Which proves that people have been self-absorbed possibly for as long as there have been people.

But I suppose we should have seen this coming back in 2006. Remember whom Time magazine chose as its Person of the Year? You. No, really. Look it up. The winner was “You” – the designation Time chose to describe the millions of folks who anonymously contribute user-generated content to the Internet.


THE INTERNET makes it all about you.

And that may not be a good thing.

Selfishness already is a huge problem in this country, and the Internet makes it worse.

Stanford University psychiatry professor Elias Aboujaoude has posited that we can tailor our Internet experiences in such detail that it’s making us more self-centered. It’s part of what psychologists Jean M. Twenge and W. Keith Campbell call “the narcissism epidemic,” which also is the title of their 2009 book.

We’re too often embracing a sense of self when we should be reaching out to other people. In real life, not in cyberspace.

You want to know who some of the real heroes are walking among us today?

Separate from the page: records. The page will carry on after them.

# Learned estimates of DFT results for possibly hypothetical materials (not simulated directly)

Al₃SnPd₄La₂ in P4̄m2, #115 / ML-r2SCAN / estimated band gap: 0.0 eV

A fitted model's guesses for materials that may not exist:

With ML-r²SCAN, we obtain for ZnRh₃Sr₂P₄ (P-4m2) a reflectance (550 nm) of 44.1 %.
Calculations on PdSrO₃ (P6₃cm) with ML-r²SCAN shifted to the HSE06 gap yield a birefringence at 589 nm of 0.36.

At the ML-r2SCAN level, MnAl$_{6}$Zn$_{4}$Ga$_{9}$Cu$_{5}$ (space group P4/mmm, No. 123) shows a volume scaling exponent of the magnetic moment of 1.11.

ML estimates for possibly hypothetical materials (not first-principles results):

ML-r²SCAN run on Ba5Mn5SiC7 [Cmmm, orthorhombic] finished: average elastic wave velocity vm = 2.6 km s⁻¹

It’s the folks who put other folks first.

There’s a wonderful phenomenon that’s cropped up nationwide in the past few years – “paying it forward,” named for the popular movie that was made from a popular book. Some customers at fast-food restaurants and similar establishments have started paying for the meal of the person behind them in line.


AT A CHICK-FIL-A in Houston, 67 consecutive drive-through customers paid for the subsequent driver’s meal. A coffee shop in Winnipeg reported 228 drivers in a row doing the same thing. Similar accounts have been reported at fast-food joints from coast to coast.

That’s just one simple way to reconnect with your fellow human beings. There are countless other ways. And they don’t even require that you surf the Web.

It shouldn’t be all about you.

Much more often, it should be about us.